Art & SOL: Grade 2
Vocabulary
Familiarizing the student with the following art-related vocabulary will help in preparing them for the tour. Definitions are provided for the benefit of the teacher.
GENERAL TERMS
| museum | a place where special objects are cared for and displayed |
| gallery | a room inside a museum in which art is displayed |
KINDS OF ART
| portrait | a painting, sculpture, or drawing of a person or group of people who are identifiable. |
| self-portrait | a painting or drawing that an artist does of him/herself. |
| landscape | a painting or drawing of natural subjects such as mountains, trees and sky |
| seascape | a painting or drawing in which there is a lake or ocean |
| cityscape | a painting or drawing with a view of a city or town |
| genre | a type of image that depicts scenes or events from everyday life, also sometimes called a narrative image |
| abstraction | the imagery in the work of art may not look like it represents anything from the real world |
| still life | a picture consisting predominately of a grouping of inanimate objects such as fruit or flowers |
| naïve art | works usually done by a self-taught artist |
ELEMENTS OF ART
COLOR has three properties: hue, intensity, and value. Colors can appear to have character because we associate certain ideas with certain colors. Colors are also affected by light, and are affected by their relationship with or placement in relationship to other colors.

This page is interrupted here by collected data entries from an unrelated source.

NiMgAs (space group Pnma, orthorhombic) by r2SCAN+rVV10 => net magnetic moment 0.00 μB per atom
SnCs2Te3 (space group Cmce, orthorhombic) by r2SCAN+rVV10 => net magnetic moment 0.00 μB per atom
Bi4Zn3RhHf12Cs (space group Amm2, orthorhombic) by r2SCAN+rVV10 => net magnetic moment 0.00 μB per atom
ScW6O12 (space group R-3) by r2SCAN meta-GGA => net magnetic moment 0.00 μB per atom
Hf4Sc2RbB10O2 (space group P-6m2, hexagonal) by r2SCAN meta-GGA => net magnetic moment 0.00 μB per atom
UPt6Al (space group Cmmm) by r2SCAN meta-GGA => net magnetic moment 0.18 μB per atom
rhombohedral cesium germanium bromide (space group R3m, rhombohedral) by HSE06+D3 => net magnetic moment 0.00 μB per atom
RuZr35 (space group P-6m2, hexagonal) by r2SCAN meta-GGA => net magnetic moment 0.00 μB per atom
Zr3Ti6SbO20 (space group P1) by r2SCAN meta-GGA => net magnetic moment 0.00 μB per atom
Al2MgN2 (space group P63/mmc, hexagonal) by r2SCAN meta-GGA => net magnetic moment 0.00 μB per atom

• PRIMARY COLORS= red, yellow, blue
• SECONDARY COLORS = green, orange, violet
orange = red + yellow
green = blue + yellow
violet = blue + red
LINE refers to the continuous mark made on a surface by a moving point.
• It can be two-dimensional, implied (the boundary between two colors, textures, etc.), or appear to be three-dimensional.

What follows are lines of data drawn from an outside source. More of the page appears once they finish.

First-principles data

Compound; Space group; System; Functional; Result; expt.
infinite-layer CaCuO2; -; K_Ca, 1 in 8; DFT-r2SCAN; "cell length a 3.831 Å; c-axis lattice parameter 3.241 Å; average of the 8 shortest interatomic distances from the doping site 2.651 Å; relative change in mean atomic volume 1.597 %"; -
titanium monofluoride; R-3m; isolated sheet, 1 layer; PBEsol+DMFT; computed band-gap energy 0.00 eV; -
CsKMgPb; P21/m; Rb_Cs, 25% Rb; DFT-HSE06; "computed largest E_g near the Fermi energy 0.243 eV; computed energy of the lowest unoccupied state relative to the highest occupied state 0.243 eV"; -
SrTa2O6; Pnma; Ba substituting for Sr, 1 in 4; evGW0@r2SCAN; "computed largest E_g near the Fermi energy 4.942 eV; computed energy of the lowest unoccupied state relative to the highest occupied state 4.942 eV"; undoped SrTa2O6 (Pnma): band gap = 4.4 eV (powder, diffuse-reflection absorption spectroscopy)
formula & space group & case & method & enthalpy of formation [eV atom⁻¹] \\
\hline
indium copper oxide (In₄CuO₇) & C2/m & - & MACE-MPA-0 (machine-learned potential) & -1.4 \\
Be₈HfTa₃ intermetallic & Fmmm & - & SCAN+rVV10 & -0.2 \\
scandium silver gallium sulfide (ScAg₂GaS₄) & C2 & C2 site ordering & PET-MAD-S 1.6 (machine-learned potential) & -1.0 \\
Ca5B3O9F & Cm & - & PBEsol & -3.1 \\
DFT results

The reaction GeH3Cl(g) → GeH3* + Cl* (dissociative adsorption) at the two atoms of one dimer (bare Si and bare Si) on H-terminated Si(001)-2×1 (except at the reaction site) (calculated in a cell of 2.36 square nanometers) was studied in transition-state theory on r2SCAN+rVV10 (remark: this method missed its lab check on barriers), where its base-10 logarithm of the forward reaction rate (s⁻¹ per vacant site) for the gaseous reactant at 1 Torr and 400 °C equals 4.5, its base-10 logarithm of the forward reaction rate (s⁻¹ per vacant site) for the gaseous reactant at 1 Torr and 600 °C equals 4.0, its base-10 logarithm of the forward reaction rate (s⁻¹ per vacant site) for the gaseous reactant at 1 Torr and 800 °C equals 3.7, its base-10 logarithm of the forward reaction rate (s⁻¹ per vacant site) for the gaseous reactant at 1 Torr and 1000 °C equals 3.5, its lg(k/s⁻¹) for passage over the barrier from the adsorbed state at 400 °C equals 11.6 and its lg(k/s⁻¹) for passage over the barrier from the adsorbed state at 600 °C equals 11.8.

The reaction O-Mo(NtBu)2(NMe2)* + H2S → O-Mo(NtBu)2(SH)* + HNMe2 (co-reactant's ligand exchange; following O-H* + Mo(NtBu)2(NMe2)2 → O-Mo(NtBu)2(NMe2)* + HNMe2; the grafted Mo is bonded to one O of the surface) on α-cristobalite SiO2(101) with 4.9 single silanols per nm² (1.63 nm² cell) was studied in transition-state theory on rev-vdW-DF2//r2SCAN+rVV10 (remark: r2SCAN+rVV10 missed its lab check on barriers; the products lie above the transition state), where its log₁₀ of the rate of crossing the barrier from the gas, per free site, in s⁻¹, at p = 1 Torr and T = 100 °C equals 3.8, its log₁₀ of the rate of crossing the barrier from the gas, per free site, in s⁻¹, at p = 1 Torr and T = 200 °C equals 3.4, its log₁₀ of the rate of crossing the barrier from the gas, per free site, in s⁻¹, at p = 1 Torr and T = 300 °C equals 3.1, its log₁₀ of the rate of crossing the barrier from the gas, per free site, in s⁻¹, at p = 1 Torr and T = 400 °C equals 3.0, its log10 k (s⁻¹) for barrier crossing starting from an intermediate, 100 °C equals 4.8 and its log10 k (s⁻¹) for barrier crossing starting from an intermediate, 200 °C equals 6.3.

• Lines can suggest ideas such as calm, jarring, gentle or energetic.
• Lines may be curved, straight, wide, thin, zigzag, diagonal, vertical, or horizontal.
SHAPE is an enclosed space defined and determined by other elements such as line, color, and texture.

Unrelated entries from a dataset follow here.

r2SCAN run on Ga7Ca2Ge (P-4m2, #115) finished: cell parameter a = 4.404 Å, c = 10.40 Å
r2SCAN run on Bi3SbGa2Te9 (Cm, #8) (remark: doubtful: it includes the strain energy of another functional's geometry) finished: formation enthalpy = -0.21 eV atom⁻¹
HSE06 run on Ga2Cu2ScY (P-3m1, #164), substitutional Zr impurity at the Sc site, 1 in 6 finished: energy of substitution = 0.26 eV
HSE12 run on BiFeO4 (Cmmm, #65), neutral vacant O site (4-fold site), 24-atom cell finished: largest local spin magnetic moment μ_spin = 4.236 μB
MACE-MPA-0 (machine-learned potential) run on ZrIBr2 (Ama2), Te substituting for I, 1 in 8 (remark: doubtful: it includes the strain energy of another functional's geometry) finished: energy of substitution = 0.51 eV
HISS run on Ga6AuPd5Mg3Ca3 (P31m, #157), far pair (remark: doubtful: it includes the strain energy of another functional's geometry) finished: pairwise interaction energy ΔE_int (positive = repulsive) = -0.006 eV
BLYP run on Sr2MgS3 (P-3m1), neutral S vacancy (next to 3 Mg and 3 Sr), 24-atom cell, from the pure elements (remark: doubtful: it includes the strain energy of another functional's geometry) finished: E_f = 4.56 eV
PBEsol run on ordered Hg0.5Zn0.5S0.5Se0.5 (R3m, #160), (11-20) surface plane, 4.0 Å film finished: ionization energy = 5.77 eV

• Shapes can be geometric (square, circle, triangle, rectangle) or irregular (often called organic, as found in nature).
• Shapes can be representational or non-representational.
• Shapes can be created in the negative space around and between positive spaces.
TEXTURE is the surface quality or “feel” of an object, and can be smooth, rough, hard, soft, bumpy or sticky.
• Texture may be tactile (touchable) or visual (implied).